We piled off the bus, and with the help of Terry’s skills in speaking Russian, eventually made our way to the hostel we had booked for the day. Yes, day, because the Trans-Siberian train we were to catch, left Irkutsk at 2am that night! So it would be another night without much sleep!
Wayfarers variously slept, ate, talked or travelled their way through the afternoon. A number braved the hour and a half bus ride to lake Baikal, unfortunately I wasn’t one of them! I slept. Or attempted to anyway.
At 11pm we loaded ourselves and our possessions into two minivans and made our way to the train station. We hung around, got our tickets, sang happy birthday to Kia when it turned midnight, hung around some more, moved into the station where it was warmer, hung around some more, moved to the platform, and finally began to make our way onto the train, showing our ticket and passport to the serious looking carriage attendant. It was at this point that things began to get stressful. Dave couldn’t find his ticket anywhere, not in bags, not in pockets… So, as quickly as possible he-with Terry and Theodore to help-went back to get himself another one.
The rest of us piled onto the train, carrying massive backpacks, cellos, props bags etc up the narrow isle, trying to move quietly so as not to wake up the sleeping passengers (it was 2am after all). As the minutes ticked by and the others didn’t come back, the adrenaline levels began to increase. At our departure time, 2.30am on the dot, the train began to move, sliding gently out of the station, without our three lost Wayfarers.

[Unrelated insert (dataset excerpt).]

Task: estimate the DFT (PBEsol) result for GeO2 [I41/amd].
Answer: density 5.525 g/cm³, mean distance to the nearest neighbour 1.874 Å, lattice constant a 3.720 Å, lattice constant c 9.089 Å and shortest distance from Ge to another atom 1.874 Å
In experiments on GeO2 (α, tetragonal, P42/mnm), the density is 6.239 g/cm³ (293 K).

Although I couldn’t see it, apparently they were running across the tracks, tickets in hand, but the train wouldn’t stop. 18 of us on the train with our luggage, plus Terry and Theo’s, and Dave’s bags lying forlornly on the platform… You can imagine the feelings the rest of us inside the train: shock and disbelief that this could happen; anxiety accompanying the fact that we had lost our only Russian speaker; and consequently apprehension at not knowing what would happen next.
But life must go on. We settled in and eventually went to sleep. The train kept moving. By morning we had made contact with the three lost and by afternoon we knew that they were catching the next train and following us to Moscow, same route, twelve hours later. With nothing else we could do, we continued on our way, and proceeded to enjoy our journey.
We celebrated two birthdays on the train: Kia’s and Evan’s, which certainly provided some entertainment. We spent a lot of time walking between the dining carriage and our own. It had tables, more sitting room and the blessing of air conditioning! After the humidity of China the train wasn’t unbearable, but the heat was still less than ideal. Our beds were also spread throughout the carriage with others interspersed between us, so if we wanted to congregate we needed a different space.
It was an interesting feeling, to be constantly moving, but at the same time to be staying still. To be doing nothing at all, but to also be steadily moving towards your goal. This, along with the introduction of twenty hours of daylight with beautiful long sunsets (and probably sunrises too, but I was asleep for those!), of crossing four time zones over three days, and the constant movement of the train, led to a strange dreamlike feeling where nothing felt quite real or solid.
There was a level of uncertainty that we carried with us; of when the stops would be and for how long; of whether someone else might get left behind (we thought we had lost Judy at one point); of not being able to talk to people to ask questions; of being very sleep deprived from being up all night twice in a row, followed by the broken sleep that came on the train, where falling asleep meant not caring about the fact that there were strangers walking past 15 cm from your face, and of being on a bunk that was half a metre wide and shorter than I was.
But overall it was such an incredible experience. Watching the countryside change-and not. Watching the people around me as different ones came and went, some staying for only a few hours and others remaining for as long as us. Talking to different people, the thoughtfulness of some who were so helpful to us, particularly on that first night. The delicious food at some of the stations we stopped at along the way, sold by the locals from their small bags or boxes that were packed up and taken away the moment the train left. Listening to Russian being spoken, even if I couldn’t understand it. Having fabulous conversations with other Wayfarers. Overall, an absolutely fabulous thing to do!